Elene Gagnidze

  • How would you describe your professional journey so far? What is your background, and what sparked your interest in currently working to support political innovation?

I was born and raised in Georgia, a country with a rich and diverse political history. My educational journey began at Tbilisi State University, where I pursued my bachelor’s degree in law. It was during this time that my interest in the field of political innovation began to take shape.

To further deepen my knowledge and expertise in international affairs, I embarked on a path that led me to earn degrees in public international law from two different universities. One of these institutions was located in Salzburg, Austria, which marked the beginning of my professional career with ties to Austria.

For more than three years, I worked as a senior lawyer, but I never felt a complete sense of fulfilment in my role. It was during this period that I received a scholarship opportunity that led me to Vienna, where I pursued my second master’s degree in Human Rights. This educational endeavour proved to be a pivotal moment in my journey, as it ignited my passion for human rights and political innovation.

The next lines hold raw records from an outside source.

Relaxed structures from a DFT study of SiF3N(CH3)2 adsorbed on Ni/Si-terminated NiSi(111)

They can include metastable forms and reference structures, such as a clean host or a free molecule. Learned potentials proposed many of the starting structures, and made any amorphous part.

A slab (C2F3H6NNi42Si49), relaxed in rev-vdW-DF2 with the first 51 atoms held:
103
Lattice="12.2077 0 0 -3.6401 9.4845 0 0 0 25" pbc="T T F"
Si 10.925 0.632 6
Si 5.643 3.794 6
Si 0.36 6.955 6
Ni 10.224 2.833 6.214
Ni 4.942 5.995 6.214
Ni -0.341 9.156 6.214
Si 5.426 0.475 6.349
Si 0.144 3.637 6.349
Si 7.069 6.798 6.349
Si 1.746 1.488 6.425
Si 8.671 4.65 6.425
Si 3.389 7.811 6.425
Ni 3.874 2.291 6.56
Ni -1.409 5.453 6.56
Ni 5.516 8.614 6.56
Si 8.455 1.331 6.774
Si 3.172 4.492 6.774
Si -2.11 7.654 6.774
Ni 6.365 2.25 7.511
Ni 1.083 5.412 7.511
Ni 8.008 8.573 7.511
Ni -0.119 1.743 7.78
Ni 6.806 4.905 7.78
Ni 1.523 8.066 7.78
Si 9.998 2.662 8.517
Si 4.716 5.824 8.517
Si -0.567 8.985 8.517
Ni 2.372 1.702 8.731
Ni 9.297 4.863 8.731
Ni 4.015 8.025 8.731
Si 6.102 0.357 8.942
Si 4.499 2.505 8.866
Si 0.82 3.518 8.942
Si -0.783 5.667 8.866
Si 7.745 6.68 8.942
Si 6.142 8.828 8.866
Ni 8.229 1.16 9.077
Ni 2.947 4.321 9.077
Ni -2.336 7.483 9.077
Si 0.603 0.2 9.291
Si 7.528 3.361 9.291
Si 2.246 6.522 9.291
Ni 10.721 1.119 10.028
Ni 5.438 4.28 10.028
Ni 0.156 7.441 10.028
Ni 4.236 0.612 10.296
Ni -1.046 3.773 10.296
Ni 5.879 6.934 10.296
Si 2.147 1.531 11.033
Si 9.072 4.692 11.033
Si 3.789 7.854 11.033
Ni 6.73 0.559 11.225
Ni 8.371 6.875 11.217
Ni 1.419 3.73 11.27
Si 8.87 1.361 11.422
Si 3.571 4.5 11.414
Si -1.706 7.671 11.412
Si 5.17 2.364 11.495
Si -0.123 5.547 11.461
Si 6.815 8.687 11.485
Ni 0.379 0.006 11.578
Ni 7.309 3.169 11.581
Ni 2.021 6.331 11.58
Si -0.324 2.216 11.769
Si 6.609 5.386 11.795
Si 1.33 8.555 11.787
Ni 4.492 6.295 12.53
Ni -0.793 9.465 12.54
Ni 9.749 3.15 12.628
Ni 4.925 8.921 12.846
Ni 3.28 2.61 12.863
Ni -1.993 5.784 12.868
Si 6.555 0.307 13.623
Si 8.183 6.614 13.599
Ni 5.698 2.526 13.728
Si 1.258 3.403 13.661
Ni 0.468 5.669 13.683
Ni 7.371 8.842 13.715
Si 0.939 0.053 13.939
Si 7.816 3.209 13.947
Si 2.598 6.372 13.928
Si 9.49 1.202 13.988
Ni -0.516 1.854 13.956
Si 4.208 4.407 14.025
Ni 6.407 5.034 13.99
Si -1.039 7.574 13.996
Ni 1.165 8.186 13.976
Si -1.061 4.108 14.248
Si 4.186 0.9 14.261
Si 5.834 7.234 14.252
H 8.843 5.061 16.157
H -2.095 6.316 16.25
H 9.384 2.725 16.442
N -1.394 4.294 16.359
H 11.066 2.194 16.695
C 9.782 5.348 16.651
F 1.272 3.702 16.843
C 10.337 2.983 16.924
F 0.542 6.221 16.922
Si 0.126 4.728 17.181
H 9.618 5.426 17.737
H 10.188 3.072 18.01
F -0.159 4.603 18.738

A slab (C2F3H6NNi42Si49), relaxed in rev-vdW-DF2 with the first 51 atoms held:
103
Lattice="12.2077 0 0 -3.6401 9.4845 0 0 0 25" pbc="T T F"
Si 10.925 0.632 6
Si 5.643 3.794 6
Si 0.36 6.955 6
Ni 10.224 2.833 6.214
Ni 4.942 5.995 6.214
Ni -0.341 9.156 6.214
Si 5.426 0.475 6.349
Si 0.144 3.637 6.349
Si 7.069 6.798 6.349
Si 1.746 1.488 6.425
Si 8.671 4.65 6.425
Si 3.389 7.811 6.425
Ni 3.874 2.291 6.56
Ni -1.409 5.453 6.56
Ni 5.516 8.614 6.56
Si 8.455 1.331 6.774
Si 3.172 4.492 6.774
Si -2.11 7.654 6.774
Ni 6.365 2.25 7.511
Ni 1.083 5.412 7.511
Ni 8.008 8.573 7.511
Ni -0.119 1.743 7.78
Ni 6.806 4.905 7.78
Ni 1.523 8.066 7.78
Si 9.998 2.662 8.517
Si 4.716 5.824 8.517
Si -0.567 8.985 8.517
Ni 2.372 1.702 8.731
Ni 9.297 4.863 8.731
Ni 4.015 8.025 8.731
Si 6.102 0.357 8.942
Si 4.499 2.505 8.866
Si 0.82 3.518 8.942
Si -0.783 5.667 8.866
Si 7.745 6.68 8.942
Si 6.142 8.828 8.866
Ni 8.229 1.16 9.077
Ni 2.947 4.321 9.077
Ni -2.336 7.483 9.077
Si 0.603 0.2 9.291
Si 7.528 3.361 9.291
Si 2.246 6.522 9.291
Ni 10.721 1.119 10.028
Ni 5.438 4.28 10.028
Ni 0.156 7.441 10.028
Ni 4.236 0.612 10.296
Ni -1.046 3.773 10.296
Ni 5.879 6.934 10.296
Si 2.147 1.531 11.033
Si 9.072 4.692 11.033
Si 3.789 7.854 11.033
Ni 1.445 3.714 11.218
Ni 8.373 6.881 11.227
Ni 6.702 0.568 11.274
Si 8.854 1.337 11.415
Si 3.575 4.505 11.415
Si -1.695 7.683 11.421
Si 5.158 2.385 11.454
Si -0.113 5.525 11.485
Si 6.813 8.687 11.494
Ni 0.382 0.007 11.577
Ni 7.306 3.17 11.576
Ni 2.021 6.325 11.574
Si -0.315 2.224 11.794
Si 6.613 5.392 11.789
Si 1.321 8.538 11.775
Ni 9.775 3.133 12.529
Ni 4.492 6.3 12.536
Ni -0.813 9.473 12.615
Ni 3.292 2.619 12.873
Ni -1.998 5.764 12.852
Ni 4.926 8.93 12.864
Si 1.26 3.447 13.604
Si 8.2 6.628 13.628
Si 6.543 0.237 13.666
Ni 5.752 2.504 13.661
Ni 0.447 5.675 13.712
Ni 7.343 8.845 13.726
Si 0.896 0.038 13.938
Si 7.881 3.209 13.923
Si 2.583 6.367 13.929
Si 9.495 1.244 14.025
Ni -0.512 1.867 13.989
Si 4.244 4.413 14.001
Ni 6.447 5.02 13.981
Si -1.071 7.535 13.997
Ni 1.125 8.171 13.967
Si 4.225 0.93 14.242
Si -1.09 4.068 14.248
Si 5.831 7.217 14.258
H 3.047 3.071 16.142
H 1.906 1.703 16.282
H 5.443 2.727 16.338
N 3.983 1.179 16.371
H 6.104 1.107 16.681
C 2.847 2.123 16.661
C 5.265 1.788 16.88
F -1.319 8.521 16.966
F 1.286 8.151 17.098
Si 0.088 9.156 17.277
H 2.776 2.31 17.744
H 5.181 1.986 17.959
F 3.701 0.072 18.815

A slab (C2F3H6NNi42Si49), relaxed in rev-vdW-DF2 with the first 51 atoms held:
103
Lattice="12.2077 0 0 -3.6401 9.4845 0 0 0 25" pbc="T T F"
Si 10.925 0.632 6
Si 5.643 3.794 6
Si 0.36 6.955 6
Ni 10.224 2.833 6.214
Ni 4.942 5.995 6.214
Ni -0.341 9.156 6.214
Si 5.426 0.475 6.349
Si 0.144 3.637 6.349
Si 7.069 6.798 6.349
Si 1.746 1.488 6.425
Si 8.671 4.65 6.425
Si 3.389 7.811 6.425
Ni 3.874 2.291 6.56
Ni -1.409 5.453 6.56
Ni 5.516 8.614 6.56
Si 8.455 1.331 6.774
Si 3.172 4.492 6.774
Si -2.11 7.654 6.774
Ni 6.365 2.25 7.511
Ni 1.083 5.412 7.511
Ni 8.008 8.573 7.511
Ni -0.119 1.743 7.78
Ni 6.806 4.905 7.78
Ni 1.523 8.066 7.78
Si 9.998 2.662 8.517
Si 4.716 5.824 8.517
Si -0.567 8.985 8.517
Ni 2.372 1.702 8.731
Ni 9.297 4.863 8.731
Ni 4.015 8.025 8.731
Si 6.102 0.357 8.942
Si 4.499 2.505 8.866
Si 0.82 3.518 8.942
Si -0.783 5.667 8.866
Si 7.745 6.68 8.942
Si 6.142 8.828 8.866
Ni 8.229 1.16 9.077
Ni 2.947 4.321 9.077
Ni -2.336 7.483 9.077
Si 0.603 0.2 9.291
Si 7.528 3.361 9.291
Si 2.246 6.522 9.291
Ni 10.721 1.119 10.028
Ni 5.438 4.28 10.028
Ni 0.156 7.441 10.028
Ni 4.236 0.612 10.296
Ni -1.046 3.773 10.296
Ni 5.879 6.934 10.296
Si 2.147 1.531 11.033
Si 9.072 4.692 11.033
Si 3.789 7.854 11.033
Ni 6.733 0.558 11.226
Ni 8.367 6.875 11.233
Ni 1.419 3.728 11.269
Si 8.874 1.356 11.431
Si 3.572 4.498 11.414
Si -1.711 7.666 11.409
Si 5.167 2.362 11.493
Si -0.124 5.546 11.459
Si 6.81 8.688 11.481
Ni 0.378 0.004 11.574
Ni 7.304 3.162 11.565
Ni 2.024 6.33 11.578
Si -0.324 2.214 11.773
Si 6.609 5.383 11.796
Si 1.334 8.553 11.787
Ni 4.49 6.293 12.532
Ni -0.787 9.462 12.526
Ni 9.756 3.147 12.619
Ni 3.281 2.604 12.864
Ni -1.989 5.776 12.888
Ni 4.929 8.929 12.854
Si 6.553 0.299 13.625
Si 8.19 6.593 13.634
Ni 5.692 2.517 13.729
Si 1.265 3.407 13.658
Ni 0.474 5.66 13.668
Ni 7.381 8.831 13.703
Si 0.947 0.046 13.928
Si 7.808 3.19 13.899
Si 2.596 6.36 13.934
Si 9.498 1.208 14.026
Ni -0.509 1.848 13.964
Si 4.208 4.401 14.028
Ni 6.408 5.024 13.991
Si -1.032 7.579 13.969
Ni 1.168 8.177 13.978
Si 5.84 7.23 14.238
Si 4.182 0.888 14.264
Si -1.049 4.091 14.251
H 8.793 4.576 16.25
H -1.782 6.333 16.306
N -1.319 4.265 16.368
H 9.275 2.863 16.459
H -0.046 5.982 16.513
F 1.315 3.502 16.82
C 9.488 3.897 16.764
C -1.058 5.678 16.81
F -0.551 1.667 17.065
Si -0.178 3.188 17.214
H 9.36 4.002 17.853
H -1.185 5.762 17.9
F -0.323 3.529 18.759

A slab (C2F3H6NNi42Si49), relaxed in rev-vdW-DF2 with the first 51 atoms held:
103
Lattice="12.2077 0 0 -3.6401 9.4845 0 0 0 25" pbc="T T F"
Si 10.925 0.632 6
Si 5.643 3.794 6
Si 0.36 6.955 6
Ni 10.224 2.833 6.214
Ni 4.942 5.995 6.214
Ni -0.341 9.156 6.214
Si 5.426 0.475 6.349
Si 0.144 3.637 6.349
Si 7.069 6.798 6.349
Si 1.746 1.488 6.425
Si 8.671 4.65 6.425
Si 3.389 7.811 6.425
Ni 3.874 2.291 6.56
Ni -1.409 5.453 6.56
Ni 5.516 8.614 6.56
Si 8.455 1.331 6.774
Si 3.172 4.492 6.774
Si -2.11 7.654 6.774
Ni 6.365 2.25 7.511
Ni 1.083 5.412 7.511
Ni 8.008 8.573 7.511
Ni -0.119 1.743 7.78
Ni 6.806 4.905 7.78
Ni 1.523 8.066 7.78
Si 9.998 2.662 8.517
Si 4.716 5.824 8.517
Si -0.567 8.985 8.517
Ni 2.372 1.702 8.731
Ni 9.297 4.863 8.731
Ni 4.015 8.025 8.731
Si 6.102 0.357 8.942
Si 4.499 2.505 8.866
Si 0.82 3.518 8.942
Si -0.783 5.667 8.866
Si 7.745 6.68 8.942
Si 6.142 8.828 8.866
Ni 8.229 1.16 9.077
Ni 2.947 4.321 9.077
Ni -2.336 7.483 9.077
Si 0.603 0.2 9.291
Si 7.528 3.361 9.291
Si 2.246 6.522 9.291
Ni 10.721 1.119 10.028
Ni 5.438 4.28 10.028
Ni 0.156 7.441 10.028
Ni 4.236 0.612 10.296
Ni -1.046 3.773 10.296
Ni 5.879 6.934 10.296
Si 2.147 1.531 11.033
Si 9.072 4.692 11.033
Si 3.789 7.854 11.033
Ni 1.442 3.713 11.233
Ni 8.375 6.881 11.226
Ni 6.702 0.567 11.269
Si 8.855 1.336 11.414
Si 3.572 4.504 11.409
Si -1.691 7.679 11.431
Si 5.159 2.384 11.459
Si -0.115 5.527 11.481
Si 6.81 8.685 11.493
Ni 0.379 0 11.566
Ni 7.306 3.168 11.578
Ni 2.02 6.327 11.575
Si -0.316 2.221 11.796
Si 6.617 5.391 11.787
Si 1.319 8.538 11.773
Ni 9.773 3.131 12.532
Ni 4.496 6.301 12.526
Ni -0.809 9.471 12.62
Ni 3.294 2.614 12.89
Ni -1.996 5.768 12.854
Ni 4.924 8.927 12.864
Si 1.265 3.431 13.634
Si 8.196 6.622 13.625
Si 6.548 0.245 13.658
Ni 5.758 2.498 13.668
Ni 0.456 5.669 13.702
Ni 7.335 8.839 13.728
Si 0.883 0.028 13.9
Si 7.879 3.199 13.934
Si 2.59 6.369 13.928
Si 9.491 1.239 14.028
Ni -0.517 1.863 13.991
Si 4.251 4.417 13.969
Ni 6.451 5.015 13.978
Si -1.068 7.532 14.027
Ni 1.134 8.17 13.964
Si -1.085 4.069 14.237
Si 4.235 0.928 14.252
Si 5.825 7.211 14.264
H 1.886 1.471 16.24
H 3.565 3.183 16.316
N 3.971 1.103 16.369
H 5.292 2.783 16.512
H -1.322 9.231 16.46
F 6.582 0.268 16.824
C 2.559 0.775 16.761
C 4.273 2.507 16.815
F 1.026 7.966 17.061
Si 1.44 9.476 17.213
H 2.429 0.889 17.849
H 4.153 2.591 17.905
F 4.941 0.331 18.759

Subsequently, I had the privilege of joining the team at ECoD where I was able to leverage my background and skills. This experience not only allowed me to apply my legal expertise but also provided me with the chance to cultivate my abilities as a project manager. Working with ECoD has been a fulfilling and enriching experience, as it has enabled me to contribute to political innovation and further expand my knowledge in this critical area.

  • What is your first memory of politics?

My earliest political memory dates back to the Rose Revolution in Georgia in 2003. As a child, I vividly recall the events of that time, and I experienced a deep sense of belonging and connection to this historic moment in our country’s history. The atmosphere of change, hope, and unity during the revolution left an indelible mark on my consciousness, and it played a significant role in shaping my interest and passion for politics and political innovation. It was a pivotal moment that instilled in me a sense of civic engagement and a desire to contribute positively to the political landscape of Georgia.

  • Name a must-read political book.

How Change Happens by Duncan Green.

  • Which historical figure would you most like to meet? What would you ask them?

I’d really love to meet Eleanor Roosevelt. Her dedication to human rights has had a huge impact on me. I’m sure I’d have a ton of questions for her – it’s hard to narrow it down to just one.

  • What’s your favourite part of your job? Why is that?

My favourite aspect of my job is the opportunity to be involved in a wide range of projects and to connect with fascinating individuals. Being a part of these diverse initiatives gives me a sense of purpose and fulfilment. It’s incredibly rewarding to feel that I contribute to something substantial and impactful, knowing that it has the potential to bring positive change to people’s lives. This feeling of significance and the prospect of making a meaningful difference is what makes my job truly enjoyable and worthwhile.

  • What’s your favourite movie?

I have to admit picking just one favourite movie is a tough task for me. There are so many incredible films out there, each with its own unique charm and appeal. That’s why I’d like to share my all-time favourite series instead, which is “Doctor Who.” It’s a series that never ceases to amaze me, and I find myself coming back to it time and time again for its endless excitement and storytelling depth.